Construction is of polymer and steel. The barrel and stock are steel. The stock contains the bolt, recoil spring and operating handle. The operating handle (some might call it a charge bar) faces straight down so it is out of the way. To lock the gun back, the operating handle is pulled all the way back and slid to the right into a locking groove. The firing mechanism is fed by a standard Glock 9mm magazine with 10-round capacity. With many pre-ban magazines that feed up to 30 rounds still available, we think choosing to go outside Kel-Tec for mags is a bonus for the consumer. The trigger also has the feel of a Glock. It has a long pull that requires its own technique. But common mistakes, such as dipping the muzzle, are minimized by the extra support of shouldering the weapon.

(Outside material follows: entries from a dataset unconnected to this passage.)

Computed values

compound  symmetry  case  method  calculated energy gap [eV]  measured
ordered In₀.₅Al₀.₅N  P3m1  -  PBE0@PBE  2.4  In0.5Al0.5N (alloy, wurtzite, P63mc): optical gap 2.56 eV (film, sputtered on sapphire, degenerate n-type 10^20-10^21 cm-3, Burstein-Moss shifted)
WSSe  P-3m1  -  GW (G0W0 from PBE)  1.1  WSSe (P3m1): optical gap 1.9 eV (film, 1 layer, 0 K, photoluminescence)
cobalt platinum nickel silicide (Co₂PtNiSi₄)  Pm  -1.5% biaxial strain in the (001) plane, other dimensions held  r2SCAN  0.0  -
intermetallic NbNiAl₂  I-4m2  +2% uniaxial strain along [100], other dimensions held  WC  0.0  -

For anyone who shoots double action regularly, this characteristic will not be a problem. The trigger safety is a crossbolt design, and it is found above the web of the hand below the rear edge of the ejection port. Pushed through to the right, the weapon is ready to fire. We had difficulty working the safety with the strong hand (the firing hand). We feel that a more effective technique might be to reach across the top of the weapon without releasing the pistol grip, allowing the weak hand to operate the safety with the thumb and forefinger.
The sights are adjustable for windage and elevation, but this is done at the front rather than rear assembly. The rear peep is static, but the orange front blade can be moved left and right via reciprocating screws (loosen one, tighten the other). A dime will work just as well as a screwdriver. According to the owner’s manual, a 1/8th-turn equals 1 inch at 100 yards (1 M.O.A). Before tightening the windage adjustment, the blade can also be moved up and down to alter elevation. However, we left sight adjustment as it arrived from the factory.
The owner’s manual also included test results that charge the Sub Rifle 2000 as working best with “premium U.S. manufacture hollowpoints of medium weight.” Their best results included 10-shot groups of 2.5 M.O.A. Our best five-shot groups at 50 yards came from shooting the Winchester USA (white box) 147-grain TCMC (truncated cone, metal case) ammunition. Not only did this produce the best single group of the test (1.2 inches), but an average of 1.5 inches. This is better accuracy than we experienced with the carbines in our February 2002 test. The remaining test cartridges, Winchester’s USA 115-grain hollowpoints and Federal’s 124-grain expanding metal jackets, each shot groups averaging 2.5 inches. With a high of 1315 fps and muzzle energy of 442 foot-pounds, we think we’d opt for the power of the 115s. At 50 yards, 2.5-inch groups are plenty good for a weapon of this type. Certainly, there is a variety of 9mm ammunition available, so matching power and accuracy should be easy for the Kel-Tec Sub Rifle 2000. This handy little folding rifle was a most pleasant surprise.
Gun Tests Recommends
Leinad CM11 9mm Carbine, $395. Don’t Buy. The CM11 presents a provocative appearance to encourage the buyer, but ours failed to perform. Better to buy the parts directly from Cobray and have a gunsmith assemble the parts for sure operation.
Kel-Tec Sub Rifle 2000 9mm Carbine, $383. Buy It. We had our doubts, but we couldn’t break it. Also, it shot all types of ammunition with surprising accuracy. Kel-Tec’s mission of supplying inexpensive but very usable weapons is perhaps at its zenith with the Sub Rifle 2000.